1. Classical force assumes independent entities with intrinsic properties

2. Independence is incoherent; hence, force as an independent causal agent is incoherent

3. Force is better understood as a parameter expressing constraints among relationally entangled systems

4. Classical mechanics works because it captures patterns of constraint, not because force exists independently

---

Next steps:

• Chapter 9 will extend this argument to spacetime, showing that space and time are not containers for interactions, but relational structures emerging from constraints

• Chapter 10 will address quantum paradoxes, showing that collapse, wave-particle duality, and randomness are misinterpretations of constraint-based reality

Constraint, Construal, and Actualisation: A Relational Ontology — Chapter 7: Quantum Theory and the End of Intrinsic Properties

7.1 Contextuality of Properties

In classical physics, properties are thought to inhere in entities: a particle has mass, position, momentum, etc., independently of observation.

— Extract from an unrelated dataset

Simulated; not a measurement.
{"formula": "NaHoS2", "space_group": "R-3m", "property": "Seebeck coefficient against doping and temperature", "of": {"carriers": "electrons"}, "method": {"name": "Boltzmann equation at a constant relaxation time, on r²SCAN's bands with spin–orbit coupling", "program": "VASP 6.6.1 and BoltzTraP2 26.3.1", "known_error": "In our only tests with gaps over 1 eV in r²SCAN, on three oxides and TiCoSb, whose gaps reach 2.2 eV, it fell short of all 14 measured coefficients, typically by a third."}, "notes": ["The bands are VASP's, with its own PAW files, since our DFT code can't give spin–orbit coupling with the PAW files that we made to hold 4f in the core. So their gap without the coupling can differ from the ground state's.", "BoltzTraP2 interpolated the bands from 242 k-points that symmetry leaves distinct, and misses further points near the edges by about 1 meV.", "Each mass is that of one parabolic band with as many electrons and the same conductivity or Seebeck coefficient.", "The values without an axis are for grains of all orientations side by side.", "While one sign of carrier conducts, the coefficient depends on how the relaxation time changes with energy, and not on its length. The second set of values has scattering in proportion to the density of states, which in doped crystals missed measurements by more, nearly always falling short, and sometimes had the wrong sign.", "The highest power factor is sought among the dopings of 10¹⁷ to 10²¹ per cm³ that give the coefficient the carriers' own sign, and leave the Fermi level within 0.5 eV of the gap.", "Doping only moves the Fermi level in the static crystal's bands, which is crude at 10²¹ per cm³. Phonon drag and polarons are left out, and whether the crystal can be so doped or so heated isn't calculated.", "The remaining notes are on the crystal's structure and ground state.", "Ho is calculated as trivalent, with its 4f electrons held in the core, so their moment and levels are left out. Its PAW file is pslibrary's, regenerated with an added f projector that was set by agreement with VASP.", "The gap in r²SCAN is usually too narrow, but the 4f levels that are left out, above all Pr's and Tb's, can really lie inside a wide gap, and make the real one narrower still."], "caution": "The crystal's structure or ground state is in some doubt; see the notes after the results.", "structure": {"cell": {"a": 3.949, "c": 19.832}, "sites": [["Na", "3a", 0, 0, 0], ["Ho", "3b", 0, 0, 0.5], ["S", "6c", 0, 0, 0.2424]], "relaxed_in": "r²SCAN", "starting_structure": "a measured one from the Crystallography Open Database"}, "values": {"net_doping_per_cm3": [1e+18, 1e+19, 1e+20, 1e+21], "seebeck_coefficient_microvolt_per_K": {"300 K": [-534, -338, -155, -43], "600 K": [-625, -428, -236, -83], "900 K": [-680, -482, -288, -119]}, "seebeck_coefficient_with_scattering_by_density_of_states_microvolt_per_K": {"300 K": [-483, -288, -116, -22], "600 K": [-574, -377, -188, -47], "900 K": [-626, -428, -235, -73]}, "seebeck_coefficient_by_axis_microvolt_per_K": {"a": {"300 K": [-535, -338, -156, -44], "600 K": [-627, -430, -238, -87], "900 K": [-684, -486, -292, -125]}, "c": {"300 K": [-532, -335, -152, -38], "600 K": [-619, -422, -229, -72], "900 K": [-668, -470, -274, -98]}}, "conductivity_over_relaxation_time_1e18_per_ohm_m_s": {"300 K": [0.052, 0.52, 5.1, 46], "600 K": [0.05, 0.5, 4.9, 45], "900 K": [0.048, 0.48, 4.7, 44]}, "conductivity_over_relaxation_time_by_axis_1e18_per_ohm_m_s": {"a": {"300 K": [0.059, 0.59, 5.8, 53], "600 K": [0.057, 0.57, 5.6, 53], "900 K": [0.055, 0.55, 5.5, 52]}, "c": {"300 K": [0.039, 0.39, 3.8, 31], "600 K": [0.036, 0.36, 3.6, 30], "900 K": [0.034, 0.33, 3.3, 28]}}, "fermi_level_above_the_conduction_band_bottom_eV": {"300 K": [-0.1, -0.03, 0.04, 0.25], "600 K": [-0.25, -0.13, 0.01, 0.24], "900 K": [-0.42, -0.24, -0.05, 0.22]}, "conductivity_mass_in_electron_masses": {"300 K": [0.54, 0.54, 0.55, 0.61], "600 K": [0.56, 0.56, 0.57, 0.62], "900 K": [0.59, 0.59, 0.59, 0.64]}, "seebeck_mass_in_electron_masses": {"300 K": [1.4, 1.4, 1.4, 1.4], "600 K": [1.4, 1.4, 1.4, 1.5], "900 K": [1.4, 1.4, 1.4, 1.5]}, "highest_power_factor_over_relaxation_time_1e10_W_per_m_K2_s": {"300 K": 13, "600 K": 34, "900 K": 63}, "doping_at_that_power_factor_per_cm3": {"300 K": 1e+20, "600 K": 4e+20, "900 K": 8e+20}, "seebeck_coefficient_at_that_power_factor_microvolt_per_K": {"300 K": -132, "600 K": -134, "900 K": -133}, "gap_of_these_bands_eV": 2.64}, "ground_state": {"method": "r²SCAN", "program": "our DFT code", "energy_above_hull_meV_per_atom": 0, "magnetic_order_without_4f_moments": "none"}, "notes_on_the_results": {"notes": ["The bands have a gap of 2.64 eV, against a gap of 2.71 eV without spin–orbit coupling. The 4f electrons of Ho are held in the core. That leaves out their moments, which would scatter the carriers, and their levels, which may lie in the gap and trap them.", "Within 0.3 eV of their bottom, the conduction bands have minima at the zone-boundary point k = (0, 0.5, 1) (3 valleys). Here k is in the reciprocal axes of the conventional cell. Valleys with a barrier of under 15 meV between them count as one.", "The remaining notes are on the crystal's structure and ground state.", "Learned potentials relaxed some other structures of this formula and put them higher, and DFT didn't calculate them, so one may still be lower."]}, "run_times": {"this_property": ["VASP, r²SCAN single point, 2 runs (4 atoms): 25 s (64 k-points, light settings) and 82 s (256 k-points) on 4 vCPUs (AMD EPYC).", "VASP, r²SCAN single point with band energies (4 atoms, 108 k-points, bands at 96 k-points): 2.1 min on 4 vCPUs (AMD EPYC).", "VASP, r²SCAN+SOC single point with band energies, 3 runs (4 atoms, 108 k-points): from 5.9 min (bands at 75 k-points) to 9.7 min (bands at 149 k-points) on 16 vCPUs (AMD EPYC), summing to 22 min.", "BoltzTraP2, band interpolation and Boltzmann transport (4 atoms, 4 bands, 242 irreducible k-points): 6 s on 4 vCPUs (AMD EPYC).", "BoltzTraP2, band interpolation and search for valleys (4 atoms, 4 bands, 242 irreducible k-points): 4 s on 4 vCPUs (AMD EPYC).", "Together these used 6.2 vCPU-hours."]}}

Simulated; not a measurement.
{"formula": "La3Cu3Zn", "space_group": "Cmcm", "property": "optical response and colour of a metal", "method": {"name": "r²SCAN", "program": "dft", "known_error": "In our tests on 21 metals, its reflectance near 633 nm missed the measured one by 4 percentage points in the median, but by 19 to 28 in copper, TiN and AuAl₂, and in an earlier test by 38 in VN."}, "notes": ["The spectrum is that of independent particles, without local fields or spin–orbit coupling. The free electrons' damping isn't calculated, but taken as 0.1 eV. The transitions between bands are smeared by 0.1 eV, and their lifetimes, which would smooth peaks and dips, are left out.", "A reflectance is a flat surface's at normal incidence, and the colour is that of its mirror reflection in daylight. They and ε are means over polarisations. The film is free-standing and has that mean ε, and the sunlight is AM1.5G. The sphere is far smaller than the wavelength, and a value for a range is a mean over photon energy.", "r²SCAN puts the filled d bands of Cu too high, so any transitions from them begin too low, in a true metal by some tenths of an eV. r²SCAN misplaces the f levels of La, so the transitions from or to them are unreliable.", "The lowest plasmon is taken as the first energy at which ε₁ rises through zero with an ε₂ under 2, or under 5 if that zero is sharp. The strongest peak of energy loss can lie far higher. Over 8 eV ε₁ often grazes zero, so the plasmon can be many eV wide, and another zero could have counted. Its energy hasn't been tested against measurement."], "values": {"unscreened_plasma_energy_of_free_electrons_eV": 2.63, "least_unscreened_plasma_energy_over_polarisations_eV": 2.54, "polarisation_of_plasmon_and_onset": "none, as they are those of the mean ε", "lowest_plasmon_eV": 11.58, "interband_onset_eV": null, "reflectance_percent": {"450 nm": 57, "550 nm": 67, "633 nm": 67, "650 nm": 68}, "permittivity_at_633_nm": {"ε1": -12, "ε2": 18}, "interband_ε2": {"0.5 eV": 122, "0.75 eV": 76, "1 eV": 57, "1.25 eV": 41, "1.5 eV": 29, "2 eV": 17, "3 eV": 7.3, "5 eV": 5.9}, "plasmonic_quality_−ε1/ε2_at_633_nm": 0.67, "colour_CIELAB": {"L*": 85, "a*": -3, "b*": 8, "C*": 9}, "sunlight_absorbed_by_an_opaque_piece_percent": 32, "daylight_through_a_10_nm_film_percent": 28, "width_of_hyperbolic_range_eV": 0.0, "absorption_of_a_small_sphere_in_water_um2_per_um3": {"400 to 700 nm": 24, "700 to 1350 nm": 3.8}, "mean_interband_ε2_from_800_to_2500_nm": 60}, "structure": {"cell": {"a": 4.396, "b": 10.518, "c": 13.695}, "sites": [["La", "4c", 0, -0.0069, 0.25], ["La", "8f", 0, 0.2782, 0.1024], ["Cu", "4c", 0, 0.6888, 0.25], ["Cu", "8f", 0, 0.4353, 0.5852], ["Zn", "4a", 0, 0, 0]], "relaxed_in": "r²SCAN", "starting_structure": "a calculated one from the Alexandria database"}, "ground_state": {"method": "r²SCAN", "program": "dft", "energy_above_hull_meV_per_atom": 28, "magnetic_order": "none"}, "notes_on_the_results": {"notes": ["The free electrons' plasma energy is 2.63 eV (2.8 along a, 2.5 along b and 2.5 along c). The mean ε₁ first rises through zero at 0.25 eV, but with an ε₂ of 203 that is too damped to count as a plasmon. The lowest zero that is sharp, or has little loss, is the plasmon at 11.58 eV.", "Up to 8 eV, the mean ε₂ of the transitions between bands has a local peak of 8.7 at 3.7 eV. It is already over 1 at 0.3 eV, the lowest energy that is looked at, so no onset is given. A clear window, in which it stays under 1 just above the plasmon, is looked for only where the plasmon lies under 5 eV.", "At 633 nm, depending on the polarisation, it reflects 65% along a, 67% along b and 69% along c, a contrast of 4 points.", "The absorption of a small sphere of it in water has no strong, clear peak between 0.5 and 5 eV, but rises to 90 μm² per μm³ by 5 eV. The sphere's plasmon needs ε₁ near −3.5 and a small ε₂.", "From 3.32 eV to 3.79 eV, ε₁ is negative for one polarisation and positive for another, and that is the widest of several such stretches. But to count as hyperbolic it has to be larger in size than ε₂ in both, and no such range is 0.05 eV wide. Within that stretch it comes nearest at 3.60 eV, where ε is 0.95 + 8.4i along a, −3.3 + 9.7i along b and −2.7 + 7.7i along c."]}, "run_times": {"this_property": ["r²SCAN single point with independent-particle optics (14 atoms, 192 k-points, 265 bands, k·p interpolation between the k-points): 5.8 min on 4 vCPUs (AMD EPYC)."]}}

Quantum mechanics reveals that:

• Properties do not exist in isolation

• Measurement outcomes depend on the context — the experimental arrangement, choice of observable, and relations to other systems

Formally:

Value of property P of system S is not defined without measurement context C.

This is contextuality. Independence is untenable:

• The property cannot be said to exist independently

• The entity cannot carry the property “by itself”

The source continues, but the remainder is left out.